● WHAT THE TASK ASKS:
Copy exactly the lines of the records below, and only those lines, beginning with the line that contains "Q: What does r2SCAN" and ending with the line that contains "Answer: conduction-band effective mass 0.11".

+++ AVAILABLE DATA

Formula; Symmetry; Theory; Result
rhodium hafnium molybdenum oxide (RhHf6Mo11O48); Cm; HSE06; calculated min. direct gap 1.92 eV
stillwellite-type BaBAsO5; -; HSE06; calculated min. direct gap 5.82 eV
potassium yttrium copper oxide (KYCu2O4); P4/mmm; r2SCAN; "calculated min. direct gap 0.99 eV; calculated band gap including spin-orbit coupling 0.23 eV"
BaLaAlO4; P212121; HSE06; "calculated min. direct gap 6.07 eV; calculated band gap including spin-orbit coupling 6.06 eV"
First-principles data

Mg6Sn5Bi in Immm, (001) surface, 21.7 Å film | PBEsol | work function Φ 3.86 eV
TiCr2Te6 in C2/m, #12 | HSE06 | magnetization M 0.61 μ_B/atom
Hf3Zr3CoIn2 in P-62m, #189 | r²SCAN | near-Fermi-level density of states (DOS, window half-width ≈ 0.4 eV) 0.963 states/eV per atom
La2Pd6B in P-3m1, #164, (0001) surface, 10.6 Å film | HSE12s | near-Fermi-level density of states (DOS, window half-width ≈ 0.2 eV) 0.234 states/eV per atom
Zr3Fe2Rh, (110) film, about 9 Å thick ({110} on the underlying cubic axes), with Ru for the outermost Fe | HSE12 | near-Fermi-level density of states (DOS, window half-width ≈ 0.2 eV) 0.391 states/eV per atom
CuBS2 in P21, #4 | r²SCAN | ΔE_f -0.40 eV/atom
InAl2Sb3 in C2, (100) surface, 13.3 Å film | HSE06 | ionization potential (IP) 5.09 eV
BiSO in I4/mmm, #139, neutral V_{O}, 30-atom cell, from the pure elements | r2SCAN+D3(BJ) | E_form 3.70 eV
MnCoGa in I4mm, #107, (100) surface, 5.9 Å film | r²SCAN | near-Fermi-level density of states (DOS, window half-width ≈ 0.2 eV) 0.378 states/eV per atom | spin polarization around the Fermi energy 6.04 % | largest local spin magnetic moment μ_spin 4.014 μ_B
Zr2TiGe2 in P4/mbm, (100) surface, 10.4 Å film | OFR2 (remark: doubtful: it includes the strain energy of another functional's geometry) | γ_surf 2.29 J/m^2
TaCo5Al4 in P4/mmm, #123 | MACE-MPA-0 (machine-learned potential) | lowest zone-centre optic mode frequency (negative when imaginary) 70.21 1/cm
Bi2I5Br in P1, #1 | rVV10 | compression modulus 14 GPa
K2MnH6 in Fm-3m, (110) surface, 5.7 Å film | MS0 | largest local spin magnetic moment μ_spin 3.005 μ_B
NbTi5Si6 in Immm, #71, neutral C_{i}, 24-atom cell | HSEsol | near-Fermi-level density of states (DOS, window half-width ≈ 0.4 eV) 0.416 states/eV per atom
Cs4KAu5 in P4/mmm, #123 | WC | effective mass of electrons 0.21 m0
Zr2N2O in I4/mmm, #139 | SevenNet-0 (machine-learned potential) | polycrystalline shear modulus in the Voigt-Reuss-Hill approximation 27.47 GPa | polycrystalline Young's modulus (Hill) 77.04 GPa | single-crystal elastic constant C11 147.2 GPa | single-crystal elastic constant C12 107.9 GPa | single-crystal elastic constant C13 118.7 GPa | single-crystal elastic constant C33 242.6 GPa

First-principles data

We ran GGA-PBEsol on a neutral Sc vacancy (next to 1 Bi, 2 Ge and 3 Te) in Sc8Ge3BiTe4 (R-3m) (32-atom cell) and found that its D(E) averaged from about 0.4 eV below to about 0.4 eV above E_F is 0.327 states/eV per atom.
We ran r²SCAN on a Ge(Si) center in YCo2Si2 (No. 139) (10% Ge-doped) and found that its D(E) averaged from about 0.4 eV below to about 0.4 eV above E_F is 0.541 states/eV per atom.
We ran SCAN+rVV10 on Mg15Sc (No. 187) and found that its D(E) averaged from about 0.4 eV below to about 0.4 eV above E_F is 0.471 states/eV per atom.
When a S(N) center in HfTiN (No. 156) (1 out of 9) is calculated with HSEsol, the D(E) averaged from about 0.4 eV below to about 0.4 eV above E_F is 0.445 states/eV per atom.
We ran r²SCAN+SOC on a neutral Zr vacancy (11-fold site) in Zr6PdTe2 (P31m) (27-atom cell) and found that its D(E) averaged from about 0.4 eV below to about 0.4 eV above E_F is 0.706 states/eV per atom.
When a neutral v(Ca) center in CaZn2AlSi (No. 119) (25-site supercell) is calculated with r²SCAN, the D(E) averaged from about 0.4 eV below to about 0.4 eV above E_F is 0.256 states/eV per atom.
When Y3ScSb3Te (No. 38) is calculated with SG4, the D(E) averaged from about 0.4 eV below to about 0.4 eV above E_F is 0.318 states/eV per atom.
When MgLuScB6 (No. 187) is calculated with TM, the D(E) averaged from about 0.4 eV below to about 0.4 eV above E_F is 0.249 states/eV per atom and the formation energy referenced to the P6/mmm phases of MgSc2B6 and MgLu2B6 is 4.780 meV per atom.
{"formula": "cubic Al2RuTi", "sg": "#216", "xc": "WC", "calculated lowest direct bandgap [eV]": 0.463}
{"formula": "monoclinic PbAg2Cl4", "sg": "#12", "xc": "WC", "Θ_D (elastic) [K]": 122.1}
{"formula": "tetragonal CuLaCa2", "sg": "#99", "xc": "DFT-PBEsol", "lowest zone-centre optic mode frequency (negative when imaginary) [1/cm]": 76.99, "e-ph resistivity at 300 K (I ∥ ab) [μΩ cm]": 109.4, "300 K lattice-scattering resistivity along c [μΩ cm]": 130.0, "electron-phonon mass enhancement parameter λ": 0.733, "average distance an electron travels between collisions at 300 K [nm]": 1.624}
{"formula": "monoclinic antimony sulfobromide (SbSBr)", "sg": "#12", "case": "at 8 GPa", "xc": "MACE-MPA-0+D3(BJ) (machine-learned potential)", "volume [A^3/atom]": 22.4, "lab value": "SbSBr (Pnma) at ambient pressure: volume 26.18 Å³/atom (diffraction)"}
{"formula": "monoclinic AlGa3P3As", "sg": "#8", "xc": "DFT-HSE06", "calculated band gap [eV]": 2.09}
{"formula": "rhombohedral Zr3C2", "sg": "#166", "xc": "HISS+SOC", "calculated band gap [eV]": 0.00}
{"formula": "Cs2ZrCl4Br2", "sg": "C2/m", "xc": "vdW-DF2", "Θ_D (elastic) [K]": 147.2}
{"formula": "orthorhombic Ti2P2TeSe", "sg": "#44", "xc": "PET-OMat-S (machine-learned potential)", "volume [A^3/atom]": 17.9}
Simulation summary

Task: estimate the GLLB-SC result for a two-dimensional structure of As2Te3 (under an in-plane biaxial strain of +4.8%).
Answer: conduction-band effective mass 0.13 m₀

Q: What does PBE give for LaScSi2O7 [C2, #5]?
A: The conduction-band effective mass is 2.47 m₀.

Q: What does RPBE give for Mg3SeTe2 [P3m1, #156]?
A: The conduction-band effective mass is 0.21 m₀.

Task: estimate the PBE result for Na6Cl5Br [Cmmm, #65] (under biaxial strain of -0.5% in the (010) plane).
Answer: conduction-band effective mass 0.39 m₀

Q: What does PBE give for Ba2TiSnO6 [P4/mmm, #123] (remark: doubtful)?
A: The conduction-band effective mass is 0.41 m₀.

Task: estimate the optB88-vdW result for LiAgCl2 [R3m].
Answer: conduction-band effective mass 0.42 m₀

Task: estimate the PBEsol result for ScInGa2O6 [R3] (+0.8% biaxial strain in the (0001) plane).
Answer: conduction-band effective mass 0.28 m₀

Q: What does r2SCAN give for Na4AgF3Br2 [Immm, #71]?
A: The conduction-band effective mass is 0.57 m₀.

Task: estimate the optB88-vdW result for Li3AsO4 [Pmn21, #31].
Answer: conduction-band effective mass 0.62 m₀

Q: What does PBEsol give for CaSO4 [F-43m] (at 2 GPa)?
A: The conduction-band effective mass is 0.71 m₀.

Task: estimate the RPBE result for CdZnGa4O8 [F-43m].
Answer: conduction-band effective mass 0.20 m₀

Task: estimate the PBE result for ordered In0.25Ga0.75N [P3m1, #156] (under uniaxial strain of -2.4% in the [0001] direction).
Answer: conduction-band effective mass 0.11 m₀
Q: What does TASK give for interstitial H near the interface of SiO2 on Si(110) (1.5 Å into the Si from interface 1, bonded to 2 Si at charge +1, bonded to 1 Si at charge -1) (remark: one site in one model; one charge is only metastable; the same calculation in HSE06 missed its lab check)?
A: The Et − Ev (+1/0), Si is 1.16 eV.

++++++

● SOLVED PROBLEM:
Q: What does r2SCAN give for Na4AgF3Br2 [Immm, #71]?
A: The conduction-band effective mass is 0.57 m₀.

Task: estimate the optB88-vdW result for Li3AsO4 [Pmn21, #31].
Answer: conduction-band effective mass 0.62 m₀

Q: What does PBEsol give for CaSO4 [F-43m] (at 2 GPa)?
A: The conduction-band effective mass is 0.71 m₀.

Task: estimate the RPBE result for CdZnGa4O8 [F-43m].
Answer: conduction-band effective mass 0.20 m₀

Task: estimate the PBE result for ordered In0.25Ga0.75N [P3m1, #156] (under uniaxial strain of -2.4% in the [0001] direction).
Answer: conduction-band effective mass 0.11 m₀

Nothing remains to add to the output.